**Task:** Based on the passage about "Blood Follows" below, decide whether each statement agrees with it, answering yes or no and quoting the exact words that settle it. 1. The two weird guys are wearing fine clothes. 2. The sergeant is looking into several murders. 3. The writer found the ending of "Blood Follows" satisfactory.

**Passage to read:**
—————

Exaggerating, but for some weird reason there’s a passage toward the end of “Blood Follows” (the first Bauchelain and Korbal Broach novella) that I just love and kept reciting to myself (the same with some sentences of Iskaral Pust in DG, I had to recite them aloud instead of merely reading them).

Context is: there’s a sergeant of the City Watch who’s investigating on a series of murders and who’s now going to interrogate two weird guys. These two are camping atop a grassy barrow, dressed in rags and cooking some ratmeat on a skewer, with some good wine nearby, since you can’t really appreciate the ratmeat without a good wine.

One of the two sees the sergeant approaching and addresses him as a ‘lowborn’, and the sergeant answers asking what’s so special about them two instead.

This the reply:

‘Singular intent, poor sergeant, is the most cleansing of endeavours. Witness here before you amiable myself and, at my side, himself. We two are most singular.’

There. I love it.

On the other side I officially have a problem with Erikson’s endings. Thought the ending of GotM wasn’t fully realized, didn’t like the one of DG, now even Blood Follows didn’t end in a way that I considered satisfactory (I kept waiting for a plot twist that didn’t arrive). Loved the novel, but it needed something at the end.

Now onto “The Lees of Laughter’s End”.

—————

**Data shown:**
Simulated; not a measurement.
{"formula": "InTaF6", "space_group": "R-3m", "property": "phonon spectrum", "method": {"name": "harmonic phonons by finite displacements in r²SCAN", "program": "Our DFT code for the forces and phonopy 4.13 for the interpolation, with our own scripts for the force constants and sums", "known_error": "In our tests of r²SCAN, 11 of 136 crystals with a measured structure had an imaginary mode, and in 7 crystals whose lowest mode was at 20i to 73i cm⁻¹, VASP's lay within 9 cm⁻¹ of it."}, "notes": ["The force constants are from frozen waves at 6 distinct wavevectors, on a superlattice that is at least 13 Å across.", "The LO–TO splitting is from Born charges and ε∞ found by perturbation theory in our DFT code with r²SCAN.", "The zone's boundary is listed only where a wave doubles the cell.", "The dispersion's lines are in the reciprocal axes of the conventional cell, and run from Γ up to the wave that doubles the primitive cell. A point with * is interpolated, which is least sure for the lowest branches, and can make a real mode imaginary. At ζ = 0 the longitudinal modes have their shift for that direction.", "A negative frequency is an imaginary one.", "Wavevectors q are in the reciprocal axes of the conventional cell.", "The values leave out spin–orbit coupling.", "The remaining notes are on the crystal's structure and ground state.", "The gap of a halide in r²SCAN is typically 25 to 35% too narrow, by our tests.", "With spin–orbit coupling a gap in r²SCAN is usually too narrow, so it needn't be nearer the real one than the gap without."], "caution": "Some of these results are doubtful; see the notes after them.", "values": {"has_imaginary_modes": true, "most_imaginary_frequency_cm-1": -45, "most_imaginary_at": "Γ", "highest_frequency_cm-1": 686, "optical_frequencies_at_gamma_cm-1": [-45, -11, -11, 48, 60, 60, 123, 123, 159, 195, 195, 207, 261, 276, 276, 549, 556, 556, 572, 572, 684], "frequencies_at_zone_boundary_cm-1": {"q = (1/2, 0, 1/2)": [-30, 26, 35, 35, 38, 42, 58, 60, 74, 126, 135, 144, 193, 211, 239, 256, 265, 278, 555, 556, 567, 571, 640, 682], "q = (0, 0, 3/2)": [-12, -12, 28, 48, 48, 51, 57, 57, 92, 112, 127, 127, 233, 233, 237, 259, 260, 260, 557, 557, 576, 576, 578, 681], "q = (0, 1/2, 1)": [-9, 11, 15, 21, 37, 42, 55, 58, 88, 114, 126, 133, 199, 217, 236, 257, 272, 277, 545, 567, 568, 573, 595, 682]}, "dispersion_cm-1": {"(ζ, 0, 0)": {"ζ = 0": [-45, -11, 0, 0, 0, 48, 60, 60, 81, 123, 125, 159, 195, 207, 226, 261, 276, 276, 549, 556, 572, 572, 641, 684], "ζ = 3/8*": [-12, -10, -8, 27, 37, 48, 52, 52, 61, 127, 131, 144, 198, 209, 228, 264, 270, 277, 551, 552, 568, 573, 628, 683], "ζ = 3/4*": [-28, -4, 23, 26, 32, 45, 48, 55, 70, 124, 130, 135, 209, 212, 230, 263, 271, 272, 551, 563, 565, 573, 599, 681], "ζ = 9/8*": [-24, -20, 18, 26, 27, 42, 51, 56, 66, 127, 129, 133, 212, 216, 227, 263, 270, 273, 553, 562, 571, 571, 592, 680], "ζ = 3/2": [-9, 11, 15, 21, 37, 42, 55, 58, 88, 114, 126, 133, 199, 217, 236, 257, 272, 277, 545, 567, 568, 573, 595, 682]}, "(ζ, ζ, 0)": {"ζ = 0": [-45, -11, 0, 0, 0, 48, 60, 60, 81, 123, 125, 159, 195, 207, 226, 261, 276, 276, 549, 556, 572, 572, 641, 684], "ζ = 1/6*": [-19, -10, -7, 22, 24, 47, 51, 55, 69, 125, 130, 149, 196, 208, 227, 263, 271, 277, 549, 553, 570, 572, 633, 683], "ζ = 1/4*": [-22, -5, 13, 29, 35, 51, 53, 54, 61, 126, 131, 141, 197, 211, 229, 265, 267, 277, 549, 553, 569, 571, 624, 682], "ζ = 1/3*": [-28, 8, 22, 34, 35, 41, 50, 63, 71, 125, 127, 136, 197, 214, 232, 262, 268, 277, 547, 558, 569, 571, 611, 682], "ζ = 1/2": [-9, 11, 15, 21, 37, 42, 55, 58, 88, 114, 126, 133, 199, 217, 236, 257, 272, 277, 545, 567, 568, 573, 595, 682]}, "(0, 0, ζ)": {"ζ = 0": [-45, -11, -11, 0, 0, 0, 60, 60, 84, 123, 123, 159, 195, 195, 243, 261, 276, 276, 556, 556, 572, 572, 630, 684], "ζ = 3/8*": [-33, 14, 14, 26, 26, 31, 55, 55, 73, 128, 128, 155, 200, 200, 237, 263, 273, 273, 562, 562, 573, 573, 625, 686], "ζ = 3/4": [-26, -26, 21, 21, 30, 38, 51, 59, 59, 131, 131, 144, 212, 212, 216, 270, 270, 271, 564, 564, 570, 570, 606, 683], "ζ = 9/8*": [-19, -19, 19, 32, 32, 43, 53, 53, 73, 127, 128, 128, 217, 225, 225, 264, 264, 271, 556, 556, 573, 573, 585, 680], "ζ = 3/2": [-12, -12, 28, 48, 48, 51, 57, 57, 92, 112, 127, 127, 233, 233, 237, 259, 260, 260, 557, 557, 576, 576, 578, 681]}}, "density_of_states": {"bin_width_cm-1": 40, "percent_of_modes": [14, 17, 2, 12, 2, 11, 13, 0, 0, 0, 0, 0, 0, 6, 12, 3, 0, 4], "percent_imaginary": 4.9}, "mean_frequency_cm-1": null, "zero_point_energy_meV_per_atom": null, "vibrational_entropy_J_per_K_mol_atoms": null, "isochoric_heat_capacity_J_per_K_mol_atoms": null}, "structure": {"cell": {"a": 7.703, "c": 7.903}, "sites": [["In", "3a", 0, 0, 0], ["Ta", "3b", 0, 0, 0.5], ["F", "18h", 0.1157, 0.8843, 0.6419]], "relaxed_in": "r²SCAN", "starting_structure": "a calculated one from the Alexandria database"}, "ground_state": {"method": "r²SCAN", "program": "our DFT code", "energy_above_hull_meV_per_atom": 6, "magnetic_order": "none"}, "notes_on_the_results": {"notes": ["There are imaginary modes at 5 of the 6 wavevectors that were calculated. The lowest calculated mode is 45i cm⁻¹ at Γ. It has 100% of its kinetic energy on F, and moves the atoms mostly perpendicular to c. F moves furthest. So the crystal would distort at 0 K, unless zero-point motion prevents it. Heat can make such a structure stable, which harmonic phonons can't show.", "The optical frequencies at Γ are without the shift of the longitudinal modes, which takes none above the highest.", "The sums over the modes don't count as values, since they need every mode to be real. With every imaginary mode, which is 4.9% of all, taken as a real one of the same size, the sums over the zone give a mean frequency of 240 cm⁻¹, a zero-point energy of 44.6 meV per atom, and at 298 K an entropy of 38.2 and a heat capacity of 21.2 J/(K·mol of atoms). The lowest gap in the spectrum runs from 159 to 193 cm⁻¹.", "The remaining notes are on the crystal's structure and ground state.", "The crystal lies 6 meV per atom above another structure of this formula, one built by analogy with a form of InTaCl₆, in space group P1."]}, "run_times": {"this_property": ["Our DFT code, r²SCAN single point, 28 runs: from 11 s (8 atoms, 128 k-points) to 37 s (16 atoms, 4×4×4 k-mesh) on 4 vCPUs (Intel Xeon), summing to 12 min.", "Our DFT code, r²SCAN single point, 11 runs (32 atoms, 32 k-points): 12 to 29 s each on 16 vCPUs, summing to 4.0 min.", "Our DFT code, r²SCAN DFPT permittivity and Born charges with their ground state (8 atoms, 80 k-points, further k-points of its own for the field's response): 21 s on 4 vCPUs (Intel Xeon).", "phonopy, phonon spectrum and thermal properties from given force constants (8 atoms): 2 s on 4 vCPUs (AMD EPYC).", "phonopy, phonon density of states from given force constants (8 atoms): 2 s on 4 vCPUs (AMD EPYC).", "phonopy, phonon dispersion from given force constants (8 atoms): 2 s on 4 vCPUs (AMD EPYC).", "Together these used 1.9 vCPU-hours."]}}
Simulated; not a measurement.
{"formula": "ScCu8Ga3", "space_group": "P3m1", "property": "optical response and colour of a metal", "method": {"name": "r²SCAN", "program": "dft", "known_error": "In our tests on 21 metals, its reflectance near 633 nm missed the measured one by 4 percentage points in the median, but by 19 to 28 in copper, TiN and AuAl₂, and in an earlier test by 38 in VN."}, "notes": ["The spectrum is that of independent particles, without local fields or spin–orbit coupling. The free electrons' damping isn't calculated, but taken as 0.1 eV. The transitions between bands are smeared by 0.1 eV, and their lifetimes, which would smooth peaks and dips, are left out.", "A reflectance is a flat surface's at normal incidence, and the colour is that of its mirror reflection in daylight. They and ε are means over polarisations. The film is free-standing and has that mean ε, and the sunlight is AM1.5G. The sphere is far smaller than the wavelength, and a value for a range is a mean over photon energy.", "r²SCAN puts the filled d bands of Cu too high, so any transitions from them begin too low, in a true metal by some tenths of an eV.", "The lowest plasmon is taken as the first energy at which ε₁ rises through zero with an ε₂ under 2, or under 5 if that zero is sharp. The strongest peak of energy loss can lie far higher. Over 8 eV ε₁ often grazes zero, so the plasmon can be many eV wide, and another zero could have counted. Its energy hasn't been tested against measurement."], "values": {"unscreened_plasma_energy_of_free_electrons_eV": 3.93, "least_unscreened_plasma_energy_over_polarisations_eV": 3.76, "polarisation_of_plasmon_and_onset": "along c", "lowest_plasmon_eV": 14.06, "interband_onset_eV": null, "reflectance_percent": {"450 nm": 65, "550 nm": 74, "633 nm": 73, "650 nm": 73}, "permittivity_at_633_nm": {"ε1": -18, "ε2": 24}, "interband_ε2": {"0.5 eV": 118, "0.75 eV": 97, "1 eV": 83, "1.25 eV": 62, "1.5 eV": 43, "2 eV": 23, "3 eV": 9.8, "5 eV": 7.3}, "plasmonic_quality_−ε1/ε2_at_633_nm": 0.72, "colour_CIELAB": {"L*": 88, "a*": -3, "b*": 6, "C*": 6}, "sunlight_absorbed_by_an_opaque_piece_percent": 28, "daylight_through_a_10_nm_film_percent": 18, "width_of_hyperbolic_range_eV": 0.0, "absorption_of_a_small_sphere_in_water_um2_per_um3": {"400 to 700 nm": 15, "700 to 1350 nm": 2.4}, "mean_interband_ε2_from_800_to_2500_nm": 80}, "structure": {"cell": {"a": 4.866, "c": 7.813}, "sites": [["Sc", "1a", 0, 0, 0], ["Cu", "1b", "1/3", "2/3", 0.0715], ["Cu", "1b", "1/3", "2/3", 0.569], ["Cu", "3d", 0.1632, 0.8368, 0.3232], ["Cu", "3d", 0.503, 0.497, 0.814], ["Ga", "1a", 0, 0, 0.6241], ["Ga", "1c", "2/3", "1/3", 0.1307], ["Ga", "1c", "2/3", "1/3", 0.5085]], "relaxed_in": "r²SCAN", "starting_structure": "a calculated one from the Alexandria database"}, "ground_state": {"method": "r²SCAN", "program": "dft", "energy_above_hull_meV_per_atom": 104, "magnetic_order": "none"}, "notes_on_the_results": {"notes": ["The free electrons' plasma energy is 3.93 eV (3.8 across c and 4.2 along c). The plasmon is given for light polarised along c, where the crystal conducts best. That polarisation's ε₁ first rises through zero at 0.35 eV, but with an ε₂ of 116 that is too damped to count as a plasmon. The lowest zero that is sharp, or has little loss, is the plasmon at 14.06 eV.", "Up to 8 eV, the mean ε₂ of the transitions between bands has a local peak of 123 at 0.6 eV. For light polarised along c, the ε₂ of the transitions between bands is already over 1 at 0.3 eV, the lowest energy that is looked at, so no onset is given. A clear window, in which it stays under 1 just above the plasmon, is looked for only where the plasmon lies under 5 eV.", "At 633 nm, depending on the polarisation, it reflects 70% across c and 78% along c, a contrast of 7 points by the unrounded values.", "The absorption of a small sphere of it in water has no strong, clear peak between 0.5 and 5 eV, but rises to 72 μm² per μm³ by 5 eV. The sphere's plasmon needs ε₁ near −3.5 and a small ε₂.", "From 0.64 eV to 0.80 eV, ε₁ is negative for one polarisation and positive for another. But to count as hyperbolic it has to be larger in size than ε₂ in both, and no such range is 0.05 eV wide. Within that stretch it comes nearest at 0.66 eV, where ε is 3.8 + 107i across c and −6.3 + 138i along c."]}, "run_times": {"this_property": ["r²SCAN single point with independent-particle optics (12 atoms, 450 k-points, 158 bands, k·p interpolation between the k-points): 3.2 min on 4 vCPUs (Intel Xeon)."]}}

—————

**Task output:**
1. No: "dressed in rags"
2. Yes: "investigating on a series of murders"
3. No: "didn’t end in a way that I considered satisfactory"